A Brief History of Nakedness

by Flower Conroy

(published in Duende, Issue 2, 2015)


In the beginning was clay 

made flesh & tingle, & a tree 

akimbo.  Rosy kernel buds 

& dripping limbs, a glimpse

of petal.  A winged breeze,

breath changed into angel,


rustled the greenest green 

grass, the bride’s muff, 

& the groom’s tuft of chest hair.  

This was nakedness’ first gesture: 

not the legs, the knees 

& elbows of the descending nudes—

but that incarnation betwixt  

branches, halo-less, butterfly 

turned back into a worm.

The rest is core & stone, leaf, sin

I mean skin & bone.


Oh, the sounds in this poem! Clay and made; tingle and tree; akimbo, limbs, and glimpse! And that's just the start--the slant/soft/true rhyme keeps coming.

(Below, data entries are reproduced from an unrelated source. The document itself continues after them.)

0.8488], ["Si", 0.1463, 0.8668, 0.9091], ["O", 0.1552, 0.3513, 0.6172], ["O", 0.9235, 0.9553, 0.9649], ["Si", 0.3448, 0.0109, 0.7554], ["O", 0.0132, 0.3605, 0.8399], ["O", 0.505, 0.1385, 0.7598], ["O", 0.8312, 0.6793, 0.7791], ["O", 0.5133, 0.7465, 0.6813], ["Si", 0.4979, 0.1595, 0.6315], ["O", 0.2449, 0.5847, 0.7025], ["O", 0.122, 0.7112, 0.9157], ["O", 0.528, 0.1911, 0.6644], ["Si", 0.965, 0.2523, 0.8125], ["Si", 0.6255, 0.029, 0.9436], ["O", 0.1083, 0.3914, 0.7402], ["Si", 0.7168, 0.6743, 0.8017], ["O", 0.0905, 0.6887, 0.8312], ["O", 0.4957, 0.0516, 0.9585], ["O", 0.3652, 0.1594, 0.6187], ["O", 0.7462, 0.4175, 0.6869], ["O", 0.6403, 0.3027, 0.8292], ["Si", 0.0761, 0.179, 0.6767], ["O", 0.6425, 0.6748, 0.8762], ["O", 0.4878, 0.4413, 0.961], ["Sr", 0.8864, 0.4874, 0.8164], ["O", 0.3039, 0.9855, 0.9183], ["Si", 0.4549, 0.7147, 0.9409], ["O", 0.205, 0.8155, 0.9651], ["O", 0.513, 0.2638, 0.7135], ["O", 0.7261, 0.1477, 0.9238], ["O", 0.2193, 0.2543, 0.659], ["Sr", 0.5912, 0.0728, 0.8183], ["Si", 0.5824, 0.2885, 0.7435], ["Sr", 0.0028, 0.69, 0.6478], ["O", 0.198, 0.1608, 0.8827], ["O", 0.0304, 0.5354, 0.9603], ["O", 0.7545, 0.7825, 0.9262], ["Si", 0.5878, 0.3993, 0.9433], ["O", 0.1371, 0.8919, 0.8764], ["Si", 0.872, 0.023, 0.6287], ["O", 0.9793, 0.4769, 0.7061], ["Sr", 0.9576, 0.3362, 0.927], ["O", 0.0271, 0.8856, 0.9239], ["O", 0.7092, 0.9707, 0.8473], ["Sr", 0.8588, 0.3098, 0.6497], ["Si", 0.1601, 0.4333, 0.8581], ["O", 0.2955, 0.7665, 0.6624], ["O", 0.7505, 0.3503, 0.7395], ["O", 0.9999, 0.009, 0.6169], ["Si", 0.3528, 0.6623, 0.6765], ["O", 0.2433, 0.3582, 0.8455], ["O", 0.5326, 0.8739, 0.9284], ["Si", 0.1126, 0.0113, 0.8632], ["O", 0.2661, 0.9475, 0.7853], ["O", 0.3866, 0.8608, 0.839], ["Si", 0.5611, 0.3874, 0.831], ["O", 0.6957, 0.0121, 0.9722], ["O", 0.2939, 0.1209, 0.964], ["Si", 0.8392, 0.96, 0.8363], ["O", 0.1373, 0.4084, 0.8907], ["O", 0.9449, 0.1, 0.8189], ["O", 0.9251, 0.0796, 0.661], ["O", 0.7229, 0.8808, 0.6215], ["O", 0.1001, 0.3285, 0.792], ["O", 0.445, 0.3594, 0.8067], ["O", 0.2696, 0.7022, 0.7954], ["Si", 0.2259, 0.7865, 0.7748], ["O", 0.4835, 0.6205, 0.9188], ["O", 0.8157, 0.6629, 0.6224], ["O", 0.8476, 0.1477, 0.6165]]}, "definitions": "The barrier for holes is the channel's valence edge less the insulator's, and that for electrons is the insulator's conduction edge less the channel's. By our own rule, the glass's valence edge passes over one filled level for every 20 anions, which in oxides usually puts it 0.2 to 0.7 eV under the highest, and with nitrogen can put it further. Its conduction edge passes over up to as many empty levels that are spread over fewer than ten atoms.", "run_times": ["r²SCAN and HSE06 on the channel's crystal (4 atoms): 11 s on 16 vCPUs (Intel Xeon).", "melt, quench and vibrations of the glass with PET-MAD, 6 runs (112 atoms): 2,653 to 2,902 s each on 4 vCPUs (AMD EPYC).", "r²SCAN relaxation of the glass in the DFT code, 6 runs (112 atoms): 242 to 534 s each on 16 vCPUs (AMD EPYC, Intel Xeon).", "levels of the glass in the DFT code, once with HSE06 and twice with dielectric-dependent PBE0, 6 runs (112 atoms): 227 to 497 s each on 16 vCPUs (AMD EPYC, Intel Xeon).", "melt and quench of the insulator on the channel with PET-MAD, 10 runs (289 atoms): 871 to 1,677 s each on 16 vCPUs (AMD EPYC, Intel Xeon).", "r²SCAN relaxation of the stack in the DFT code, 10 runs (379 atoms): 331 to 816 s each on 16 vCPUs (AMD EPYC, Intel Xeon)."]}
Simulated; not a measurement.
{"property": "binding energies and charge levels of a defect pair", "host": "silicon", "formula": "Si", "space_group": "Fd-3m", "defect": "Ga on a site of Si next to P on a site of Si", "symbol": "Ga_Si–P_Si", "method": "The defects' values and the gaps are calculated by DFT, and not measured. The main ones are the hybrid HSE06's, with r²SCAN's beside them where those were obtained. The program is the DFT code, a plane-wave PAW code, at 420 eV, with one mean-value k-point in each supercell. In every functional the cell is held at r²SCAN's lattice, and the host's sites and the distances between them are r²SCAN's. At each charge r²SCAN relaxed many starts in the small cell (sites, bonds made or broken, spins and random moves), and the best of those in the main cell. HSE06 then relaxed the best few at the charges that might be stable, with further starts where a carrier might settle on one atom. In the main cell the lowest states' energies add r²SCAN's change from that k-point to a 2×2×2 mesh. Charged cells have Kumagai and Oba's correction (Phys. Rev. B 89, 195205), by our own code, with the static permittivity. Band edges are the perfect crystal's in the same functional, a hybrid's from a coarse mesh plus r²SCAN's change to a fine one, and they aren't shifted to the measured gap. As a check of the size, r²SCAN's lowest structures were relaxed again in the large cell. There is no spin–orbit coupling, dispersion term or vibrational energy. Each run's spin is collinear and fixed. Open shells with no net spin were tried only on dangling bonds in a covalent crystal, or where some moments had turned over by themselves. Holes on separate anions were mostly tried only with parallel spins, so their net spin is undecided.", "known_error": "Against 60 measured levels of pairs, most of them in Si and none a deep one in an oxide, this method's HSE06 missed by 0.09 eV on average and by at most 0.42, so close levels or spins may be in the wrong order, and 14 of the 60 came out metastable or at or beyond a band's edge. Against 18 measured binding energies HSE06 missed by 0.21 eV on average and by at most 0.74, nearly always binding too strongly. Other functionals' values weren't checked against measurements. Levels in wide-gap oxides and nitrides are probably less sure, since they move with the share of exact exchange. The large cell moved about 95% of r²SCAN's levels and bindings by 0.09 eV or less, though it tends to move a layered host's further. Searching 61 defects again, with three times the random moves, found a lower state in HSE06 for 5 of them, by 0.2 to 0.5 eV, and at 7 of 183 stable charges.", "definitions": "The two parts are nearest neighbours of their kinds of site, and an interstitial lies beside its partner or on an atom beside it. A binding energy is the separate parts' energy less the pair's, so it's positive where they attract. At a fixed charge the parts share it in the cheapest way that their counted states allow, which may leave a hole (h⁺) or an electron (e⁻) to the crystal. At a given Fermi level each has its own stable charge, and electrons come and go at that level. A neutral defect is the lowest of its neutral state and its charged ones with their carriers given to the crystal, at the band's edge or self-trapped. Each charge has the lowest sites, shape and spin that were found for it, so a level may join states on unlike sites. Levels are thermodynamic. Stable charges, structures and unlabelled values are HSE06's. A level at or just beyond an edge is of a localised state, and may lie inside the real gap, above all where HSE06's is too narrow. Another functional's values are for the same charges, from its own valence band, and may lie outside its own gap. They're left out where no such state was obtained in it, or its lowest isn't counted. A state isn't counted if a carrier has over 30% of its weight spread on the far half of the atoms, so shallow, hydrogen-like levels are missing, and such a donor or acceptor shows as charged across the gap. Nor is one in which the host breaks down at an extreme charge, by joining its anions with more holes than the parts bring or by further atoms leaving their sites, though most that have a milder charge's shape do count, as do most pairs with v_O at +2. Such states weren't searched in full. A state's energy is its cell's less the perfect cell's, with its electrons exchanged at the valence band's top and no reservoir for its atoms. Its nearest atoms are in Å from its middle. An atom's moment is the spin in its share of the cell, which can be a neighbour's dangling bond's. A small v is a vacancy.", "notes_with_values_in_HSE06_unless_they_name_another_method": [], "band_gap_eV": {"HSE06": 1.14, "r2SCAN": 0.77}, "binding_energies": {"at_fixed_charge": [{"reaction": "Ga_Si(-1) + P_Si(+1) → Ga_Si–P_Si(0)", "binding_eV": {"HSE06": 0.76, "r2SCAN": 0.73, "r2SCAN_in_the_large_cell": 0.73}}], "by_fermi_level_in_HSE06": [{"fermi_level": "the valence band's top", "reaction": "Ga_Si(-1) + P_Si(+1) → Ga_Si–P_Si(0)", "binding_eV": {"HSE06": 0.76}}, {"fermi_level": "mid-gap", "reaction": "Ga_Si(-1) + P_Si(+1) → Ga_Si–P_Si(0)", "binding_eV": {"HSE06": 0.76}}, {"fermi_level": "the conduction band's bottom", "reaction": "Ga_Si(-1) + P_Si(+1) → Ga_Si–P_Si(0)", "binding_eV": {"HSE06": 0.76}}], "between_neutral_defects_in_HSE06": {"binding_eV": {"HSE06": 1.91}, "with_their_carriers_in_the_crystal": ["Ga_Si(-1)", "P_Si(+1)"]}, "further_apart_in_r2SCAN": {"charge": 0, "about": "Some pairings beyond nearest neighbours, on the nearest pair's kinds of site, each relaxed once at its spin, with no search. A negative energy means that it's bound more strongly.", "pairings": [{"sites_apart_Å": 3.85, "energy_above_the_nearest_pair_eV": {"r2SCAN": 0.4}}, {"sites_apart_Å": 4.52, "energy_above_the_nearest_pair_eV": {"r2SCAN": 0.48}}, {"sites_apart_Å": 5.45, "energy_above_the_nearest_pair_eV": {"r2SCAN": 0.51}}]}}, "stable_charges_in_HSE06": [0], "charge_transition_levels": [], "parts_alone": {"Ga_Si": {"stable_charges_in_HSE06": [-1], "charge_transition_levels": []}, "P_Si": {"stable_charges_in_HSE06": [1], "charge_transition_levels": []}}, "states": [{"method": "HSE06, with r²SCAN's change to the finer mesh in its energy", "charge": 0, "stable_for_fermi_levels_eV": [0.0, 1.14], "net_spin_μB": 0, "structure": "One P lies on a 4-fold site of Si, with 3 Si at 2.32 Å and 1 Ga at 2.43 Å. One Ga lies on a 4-fold site of Si, with 3 Si at 2.39 Å and 1 P at 2.43 Å. Those two atoms are 2.43 Å apart.", "energy_eV": {"HSE06": -3267.268}, "of_which_Kumagai_Oba_correction_eV": 0, "nearest_atoms": ["P 0.70 -0.70 -0.70", "Ga -0.70 0.70 0.70", "Si 2.03 -2.03 0.66", "Si -0.66 -2.03 -2.03", "Si 2.03 0.66 -2.03", "Si 0.71 2.07 2.07", "Si -2.07 2.06 -0.71", "Si -2.07 -0.71 2.07"]}], "search": {"charges_tried": [-2, -1, 0, 1, 2], "r2SCAN_relaxations_in_the_small_cell": 217, "r2SCAN_relaxations_in_the_main_cell": 5, "HSE06_relaxations": 1}, "host_crystal": {"lattice": "relaxed in r²SCAN", "primitive_cell_Å": ["0.0000 2.7221 -2.7221", "-2.7221 -2.7221 0.0000", "0.0000 2.7221 2.7221"], "atoms_Å": ["Si -2.0415 0.6805 -2.0416", "Si -0.6805 2.0416 2.0416"], "static_permittivity_in_r2SCAN_xx_yy_zz": [11.7, 11.7, 11.7], "supercells": {"small": {"atoms": 64, "nearest_image_Å": 10.9}, "main": {"atoms": 216, "nearest_image_Å": 16.3, "matrix": [[-3, -6, -3], [-3, 0, 3], [-3, 0, -3]], "k_point": [0.23, -0.23, -0.25]}, "large": {"atoms": 512, "nearest_image_Å": 21.8}}}, "run_times": ["search of many r²SCAN relaxations, four at a time, in the small cell, 9 runs (64 atoms): 311 to 1,404 s each on 16 vCPUs (AMD EPYC).", "r²SCAN relaxation, in the main cell, 9 runs: 62 to 180 s each on 8 vCPUs (AMD EPYC).", "HSE06 band edges, in the primitive cell (2 atoms): 7 s on 32 vCPUs (AMD EPYC).", "r²SCAN band edges, in the primitive cell, 2 runs (2 atoms): 6 to 14 s each on 32 vCPUs (AMD EPYC).", "HSE06 relaxation, in the main cell, 2 runs: 7 to 8 s each on one H100.", "r²SCAN single point, in the main cell on 2×2×2 k-points, 6 runs: 87 to 142 s each on 16 vCPUs (AMD EPYC).", "r²SCAN single point, in the main cell: 55 s on 8 vCPUs (AMD EPYC).", "r²SCAN relaxation, in the large cell: 113 s on 32 vCPUs (AMD EPYC).", "r²SCAN relaxation, in the large cell: 8 s on one H100."]}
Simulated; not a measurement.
{"formula": "Sr5Si2P6", "space_group": "Pbam", "property": "relaxed structure and formation energy", "method": {"name": "r²SCAN+rVV10", "program": "dft", "known_error": "On compounds with a large volume per atom in our tests, it missed measured formation enthalpies by 0.06 eV per atom and volumes by 1.7% on average. Its competing phases and elements may have used one too. Put on one zero, their energies agreed within 0.13 meV per atom in nine of ten, but about one magnetic run in fifty ended in another state."}, "notes": ["A learned potential took the relaxation's first steps, and DFT finished it. No distortion of lower symmetry was looked for, except any that an order of spins or orbitals brings, so the crystal may be unstable against one.", "The hull is built from a list of measured and predicted phases of these elements, in the same method. Most of those were relaxed by a learned potential and then loosely by DFT, which in a few left the potential's cell as it was.", "A label such as Sr1 counts that element's sites, in the structure's order.", "Our list of phases has no other structure of this formula, so none was compared."], "caution": "Some of these results are doubtful; see the notes after them.", "values": {"formation_energy_eV_per_atom": -1.067, "energy_above_hull_meV_per_atom": 58, "cohesive_energy_eV_per_atom": 4.19, "band_gap_eV": 0.48, "gap_is_direct": false, "least_direct_gap_eV": 0.54, "density_g_per_cm3": 3.52, "volume_Å3_per_atom": 24.7, "magnetic_order": "none", "dimensions_of_bonding": 3, "is_polar": false, "nearest_neighbours_Å": {"Si–P": 2.24, "Sr–P": 2.96}, "neighbours": {"Sr1": "6 P (2 at 3.02 and 4 at 3.03 Å) [SrP₆ octahedron, angles 80 to 100°]", "Sr2": "6 P at 2.96 to 3.27 Å [SrP₆ octahedron, uneven bonds, angles 78 to 99°]", "Sr3": "7 P at 3.09 to 3.39 Å", "Si": "4 P (1 at 2.24, 1 at 2.28 and 2 at 2.44 Å) [SiP₄ tetrahedron]", "P1": "2 Si at 2.44 Å (108° apart) and 4 Sr (2 at 3.02, 1 at 3.27 and 1 at 3.39 Å)", "P2 and P3": "1 Si at 2.24 to 2.28 Å and 6 Sr at 2.96 to 3.25 Å"}, "shortest_distances_of_other_pairs_Å": {"Sr–Sr": 3.51, "Sr–Si": 3.55, "Si–Si": 3.94}, "lowest_mixture_of_other_formulas": [{"formula": "Sr4SiP4", "space_group": "P-43n", "share_of_atoms": 0.503, "formation_energy_eV_per_atom": -1.232, "structure_is_from": "the Materials Project"}, {"formula": "Sr3Si2P4", "space_group": "C2/c", "share_of_atoms": 0.441, "formation_energy_eV_per_atom": -1.045, "structure_is_by_analogy": true}, {"formula": "SrP3", "space_group": "C2/m", "share_of_atoms": 0.056, "formation_energy_eV_per_atom": -0.798, "structure_is_from": "the Materials Project"}], "energy_above_that_mixture_meV_per_atom": 58}, "structure": {"cell": {"a": 11.959, "b": 13.621, "c": 3.942}, "sites": [["Sr", "2a", 0, 0, 0], ["Sr", "4g", 0.1192, 0.2356, 0], ["Sr", "4g", 0.123, 0.5721, 0], ["Si", "4h", 0.2227, 0.9022, 0.5], ["P", "4g", 0.1471, 0.8199, 0], ["P", "4h", 0.09, 0.3957, 0.5], ["P", "4h", 0.1779, 0.0648, 0.5]], "relaxed_in": "r²SCAN+rVV10", "before_relaxation": {"source": "a guess, made by putting other elements into another crystal's structure, and relaxing or resizing it with learned potentials", "space_group": "Pbam", "cell": {"a": 12.048, "b": 13.666, "c": 3.977}, "sites": [["Sr", "2a", 0, 0, 0], ["Sr", "4g", 0.1184, 0.2359, 0], ["Sr", "4g", 0.1232, 0.5729, 0], ["Si", "4h", 0.2212, 0.9019, 0.5], ["P", "4g", 0.1477, 0.8202, 0], ["P", "4h", 0.0921, 0.3963, 0.5], ["P", "4h", 0.1772, 0.0644, 0.5]]}}, "notes_on_the_results": {"notes": ["With a gap as narrow as this crystal's, r²SCAN+rVV10 can put the wrong valley lowest, as it does in Ge.", "Through its 6 P, Sr1 shares faces with 2 Sr, edges with 4 Sr and 4 Si, and corners with 12 Sr (Sr–P–Sr 118 to 165°). Through its 6 P, Sr2 shares faces with 3 Sr, edges with 3 Sr and 2 Si, and corners with 11 Sr (Sr–P–Sr 118 to 166°) and 4 Si. Through its 7 P, Sr3 shares faces with 5 Sr, edges with 4 Sr and 2 Si, and corners with 9 Sr and 4 Si. Through its 4 P, Si shares edges with 6 Sr, and corners with 8 Sr and 2 Si (Si–P–Si 108°).", "The formation energy is relative to fcc Sr (ferromagnetic in r²SCAN+rVV10, unlike the real metal; the moments lower that metal by about 8 meV per Sr atom), diamond Si and black P (measured enthalpies usually start from red P or else from white P, which lies higher).", "The relaxed crystal is itself among the listed phases, one built by analogy with a form of Sr₅Sn₂P₆.", "No moments survive from a start with parallel spins.", "The band gap is indirect, from a point near k = (0.33, 0.33, 0) to Γ. At their nearest, the two edges' k-points lie 0.23 Å⁻¹ apart. The least direct gap lies at a point near k = (0.11, 0, 0). Here k is in the reciprocal axes of the conventional cell.", "In r²SCAN+rVV10, a gap as narrow as this crystal's is often half the real one, or less."]}, "run_times": {"relaxation_and_ground_state": ["The learned potential PET-MAD, first guess at the structure, which DFT may not use (26 atoms): 11 s on 4 vCPUs (Intel Xeon).", "r²SCAN+rVV10 single point, 2 runs (26 atoms): 12 s (20 k-points, spin-polarised) and 13 s (56 k-points) on 16 vCPUs (AMD EPYC).", "r²SCAN+rVV10 relaxation (26 atoms, 32 k-points, 5 steps): 17 s on 16 vCPUs (AMD EPYC).", "r²SCAN+rVV10 single point with band energies, 3 runs (26 atoms, 40 k-points): from 7 s (bands at 7 k-points) to 42 s (bands at 74 k-points) on 16 vCPUs (AMD EPYC), summing to 64 s.", "Together these used 29 vCPU-minutes."]}}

But the second stanza goes beyong this playful diction, and fulfills what started with the first line, an obvious nod to the Garden of Eden. "The first gesture" of nakedness which is described by the poet so sensually and with such unexpected detail: "butterfly/turned back into a worm." Not even a caterpillar, but a worm--both more phallic and more snake-like.


The last two lines give us true rhyme, drawing more attention to the words Conroy wants us to really notice: stone, bone, skin, sin, and the soft assonance of leaf and mean.


This poem pulls the reader in with a fun title and has fun until the end.